### EXERCISE PASSAGE
[Start of section]
[Build] Better fix for break (#871)

This is an improvement on #867, which addressed a build issue by excluding the latest release of `llama-cpp-python` when setting up the GitHub runner machines. The assertion was checking for a self-consistency issue, but it need not be fatal (as evidenced by the fact that we turn it off for Phi3 models). However, if the check fails, it would be helpful to know in bug reports from subsequent failures. Hence, switch to `warnings.warn()`.
guidance-ai · Jun 1, 2024 · 15ff21d · 15ff21d
1 parent c009b1a
commit 15ff21d
Show file tree

Hide file tree

Showing 5 changed files with 16 additions and 6 deletions.
diff --git a/.github/workflows/action_gpu_unit_tests.yml b/.github/workflows/action_gpu_unit_tests.yml
@@ -57,7 +57,7 @@ jobs:
         run: |
           pip install accelerate
           pip uninstall -y llama-cpp-python
-          CMAKE_ARGS="-DLLAMA_CUBLAS=on" pip install "llama-cpp-python!=0.2.58,!=0.2.75,!=0.2.76"
+          CMAKE_ARGS="-DLLAMA_CUBLAS=on" pip install "llama-cpp-python!=0.2.58,!=0.2.75"
       - name: Check GPU available
         run: |
           python -c "import torch; assert torch.cuda.is_available()"

diff --git a/.github/workflows/action_plain_unit_tests.yml b/.github/workflows/action_plain_unit_tests.yml
@@ -39,7 +39,7 @@ jobs:
         run: |
           pip install sentencepiece
           pip uninstall -y llama-cpp-python
-          pip install "llama-cpp-python!=0.2.58,!=0.2.76"
+          pip install "llama-cpp-python!=0.2.58"
       - name: Run tests (except server)
         shell: bash
         run: |

diff --git a/.github/workflows/ci_tests.yml b/.github/workflows/ci_tests.yml
@@ -53,7 +53,7 @@ jobs:
       - name: GPU pip installs
         run: |
           pip install accelerate
-          CMAKE_ARGS="-DLLAMA_CUBLAS=on" pip install "llama-cpp-python!=0.2.58,!=0.2.75,!=0.2.76"
+          CMAKE_ARGS="-DLLAMA_CUBLAS=on" pip install "llama-cpp-python!=0.2.58,!=0.2.75"
       - name: Check GPU available
         run: |
           python -c "import torch; assert torch.cuda.is_available()"
[End of section]
### WORK ITEM
Check these three statements against the commit page about the build fix. For each one, write yes if it agrees with the page or no if it does not, and quote the exact words that decide it.
1. The earlier change, #867, dealt with a build issue by leaving out the newest release of `llama-cpp-python`.
2. The self-consistency check has to be fatal.
3. The commit changed eight files.

### DATASET CONTENT
[Start of section]
on 16 vCPUs (AMD EPYC, Intel Xeon).", "PBEsol forces on displaced atoms in VASP, 10 runs (24 atoms): 783 to 1,920 s each on 16 vCPUs (AMD EPYC, Intel Xeon).", "r²SCAN+rVV10 relaxation in VASP, 6 runs (24 atoms): 506 to 1,518 s each on 16 vCPUs (AMD EPYC, Intel Xeon).", "PBEsol permittivity and Born charges by perturbation theory in VASP, 3 runs (24 atoms): 1,411 to 2,472 s each on 16 vCPUs (AMD EPYC).", "r²SCAN+rVV10 forces on displaced atoms in VASP, 8 runs (24 atoms): 552 to 1,377 s each on 16 vCPUs (AMD EPYC, Intel Xeon).", "r²SCAN+rVV10 relaxation under constant forces in VASP, 3 runs (24 atoms): 1,088 to 1,880 s each on 16 vCPUs (AMD EPYC).", "r²SCAN+rVV10 levels on a fine mesh in VASP (24 atoms): 356 s on 16 vCPUs (AMD EPYC).", "PBEsol relaxation under constant forces in VASP, 3 runs (24 atoms): 416 to 1,256 s each on 16 vCPUs (AMD EPYC).", "PBEsol levels on a fine mesh in VASP, 4 runs (24 atoms): 252 to 386 s each on 16 vCPUs (AMD EPYC, Intel Xeon).", "LDA relaxation in VASP, 3 runs (24 atoms): 108 to 991 s each on 16 vCPUs (AMD EPYC).", "LDA forces on displaced atoms in VASP, 3 runs (24 atoms): 188 to 910 s each on 16 vCPUs (AMD EPYC, Intel Xeon).", "LDA permittivity and Born charges by perturbation theory in VASP (24 atoms): 1,865 s on 16 vCPUs (AMD EPYC).", "LDA relaxation under constant forces in VASP (24 atoms): 418 s on 16 vCPUs (AMD EPYC).", "LDA levels on a fine mesh in VASP (24 atoms): 224 s on 16 vCPUs (AMD EPYC).", "HSE06 single point in VASP, 3 runs (24 atoms): 737 to 953 s each on 32 vCPUs (AMD EPYC, Intel Xeon).", "dielectric-dependent hybrid single point in VASP (24 atoms): 457 s on 32 vCPUs (Intel Xeon)."]}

[0.59, 0.59, 0.58]}], "ωB97M-V_charges_e": {"V": 1.36, "Cl": -0.73, "OH, on average": -0.62, "O": -0.77}, "ωB97M-V_spin_on_the_centre": 1.08, "most_positive_proton": {"on": "O", "ωB97M-V_charge_e": 0.367, "B3LYP-D4_bond_length_Å": 0.969}, "ωB97M-V_levels_eV": {"highest filled": -8.62, "lowest empty": 0.869}, "ωB97M-V_dipole_D": 3.64, "ωB97M-V_SMD_solvation_energy_kJ_per_mol": -872.3, "B3LYP-D4_zero_point_energy_kJ_per_mol": 113.2, "symmetry_number": 1, "searched": {"relaxations by the learned potential": 264, "constitutions ranked by DFT": 10, "forms that DFT began to relax": 12}, "B3LYP-D4_harmonic_wavenumbers_cm⁻¹": "80 160 192 206 236 254 273 289 333 405 409 471 536 550 734 740 764 930 3779 3782 3795", "B3LYP-D4_atoms_Å": "V 0.000 0.000 0.000; Cl 0.910 0.906 -2.169; O -0.609 0.059 1.836; O -1.574 1.020 -0.429; O 1.712 0.492 0.727; O -0.113 -1.578 -0.407; H -1.573 0.137 1.875; H -1.531 1.304 -1.355; H 2.325 0.688 0.003", "its_clusters_with_outer_waters": [{"hydrogen_bonds_given_to_the_outer_waters": 2, "hydrogen_bonds_taken_from_them": 8, "ωB97M-V_charge_on_them_e": -0.59, "B3LYP-D4_bonds_to_the_centre_Å": {"Cl": [2.494], "O": [1.622], "OH": [1.931, 1.939, 1.943]}, "ωB97M-V_chemical_potential_less_that_with_no_outer_waters_kJ_per_mol": -19.2}], "the_first_cluster's_B3LYP-D4_atoms_Å": "V 0.000 0.000 0.000; Cl 0.140 1.578 -1.926; O -0.305 -0.564 1.834; O -1.883 0.462 -0.032; O 1.600 0.829 0.692; O 0.316 -1.395 -0.765; H -1.140 -1.052 1.961; H -2.103 1.008 -0.801; H 2.149 1.271 0.017; O 1.110 -3.912 0.054; H 0.817 -3.003 -0.185; H 1.253 -3.904 1.031; O 1.005 2.971 2.331; H 0.319 2.555 2.898; H 1.243 2.234 1.718; O -3.326 0.898 2.219; H -2.824 0.800 1.365; H -2.638 1.189 2.853; O 3.498 -4.385 -1.200; H 2.631 -4.228 -0.747; H 3.459 -5.309 -1.489; O 1.606 -4.014 2.780; H 0.908 -4.508 3.237; H 1.543 -3.090 3.143; O 3.405 0.058 2.492; H 3.612 0.856 3.001; H 2.730 0.356 1.813; O 3.179 2.199 -1.407; H 3.299 3.122 -1.135; H 2.273 2.168 -1.781; O -2.918 -1.800 2.542; H -3.098 -2.146 3.429; H -3.196 -0.850 2.559; O -0.905 1.373 3.619; H -0.572 0.990 4.460; H -0.647 0.689 2.941; O 1.402 -1.443 3.631; H 0.739 -1.134 2.940; H 2.222 -0.964 3.362; O -3.295 -1.897 -0.272; H -2.786 -1.049 -0.266; H -3.302 -2.136 0.674; O 0.290 -0.065 5.729; H 0.760 -0.591 5.032; H 0.990 0.421 6.191"}], "run_times": ["a search by a learned potential (OrbMol-v2, with a cheap continuum), with single points by B3LYP-D4 in C-PCM water in PySCF, 2 runs (3 to 14 atoms): 18 to 81 s each on 8 vCPUs (AMD EPYC).", "relaxation of the likeliest forms by B3LYP-D4 in C-PCM water, in PySCF, 3 runs (3 to 8 atoms): 17 to 141 s each on 4 vCPUs (AMD EPYC, Intel Xeon).", "a search by a learned potential (OrbMol-v2, with a cheap continuum), with single points and forces by B3LYP-D4 in C-PCM water in PySCF, 2 runs (12 to 14 atoms): 126 to 159 s each on 8 vCPUs (AMD EPYC, Intel Xeon).", "relaxation of the likeliest forms by B3LYP-D4 in C-PCM water, in PySCF, 3 runs (11 to 12 atoms): 34 to 466 s each on 8 vCPUs (AMD EPYC, Intel Xeon).", "a search by a learned potential (OrbMol-v2, with a cheap continuum and a closed-shell stand-in for the centre), with single points by B3LYP-D4 in C-PCM water in PySCF (14 atoms): 87 s on 8 vCPUs (AMD EPYC).", "a search by a learned potential (OrbMol-v2, with a cheap continuum and a closed-shell stand-in for the centre), with single points and forces by B3LYP-D4 in C-PCM water in PySCF, 2 runs (12 to 14 atoms): 197 to 252 s each on 8 vCPUs (Intel Xeon).", "vibrations by B3LYP-D4 in C-PCM water, in PySCF, 4 runs (2 to 9 atoms): 5 to 250 s each on 4 vCPUs (AMD EPYC, Intel Xeon).", "def2-TZVPD single points in PySCF, in four functionals in SMD water, and in ωB97M-V also in C-PCM and a vacuum, 6 runs (2 to 9 atoms): 5 to 330 s each on 4 vCPUs (AMD EPYC).", "a search for forms with more bound waters by a learned potential (OrbMol-v2, with a cheap continuum), with single points by B3LYP-D4 in C-PCM water in PySCF, 2 runs (11 to 12 atoms): 35 to 57 s each on 8 vCPUs (AMD EPYC).", "a search of outer waters by a learned potential (OrbMol-v2, with a cheap continuum), 2 runs (41 to 45 atoms): 373 to 904 s each on 32 vCPUs (AMD EPYC, Intel Xeon).", "relaxation with outer waters by B3LYP-D4 in C-PCM water, in PySCF, 4 runs (41 to 45 atoms): 753 to 1,466 s each on 16 vCPUs (AMD EPYC, Intel Xeon).", "a search of outer waters by a learned potential (OrbMol-v2, with a cheap continuum), with a closed-shell stand-in for the centre, 2 runs (41 to 45 atoms): 769 to 841 s each on 32 vCPUs (AMD EPYC).", "vibrations with outer waters by B3LYP-D4 in C-PCM water, in PySCF, 3 runs (41 to 45 atoms): 1,665 to 2,028 s each on 32 vCPUs (AMD EPYC).", "def2-TZVPD single points in PySCF, in three functionals in SMD water, 2 runs (41 to 45 atoms): 728 to 1,106 s each on 16 vCPUs (AMD EPYC).", "relaxation by B3LYP-D4 in C-PCM water, in PySCF (2 atoms): 17 s on 4 vCPUs (AMD EPYC)."]}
[End of section]
### COMPLETED TASK
1. Yes: "addressed a build issue by excluding the latest release of `llama-cpp-python`"
2. No: "it need not be fatal"
3. No: "Showing 5 changed files"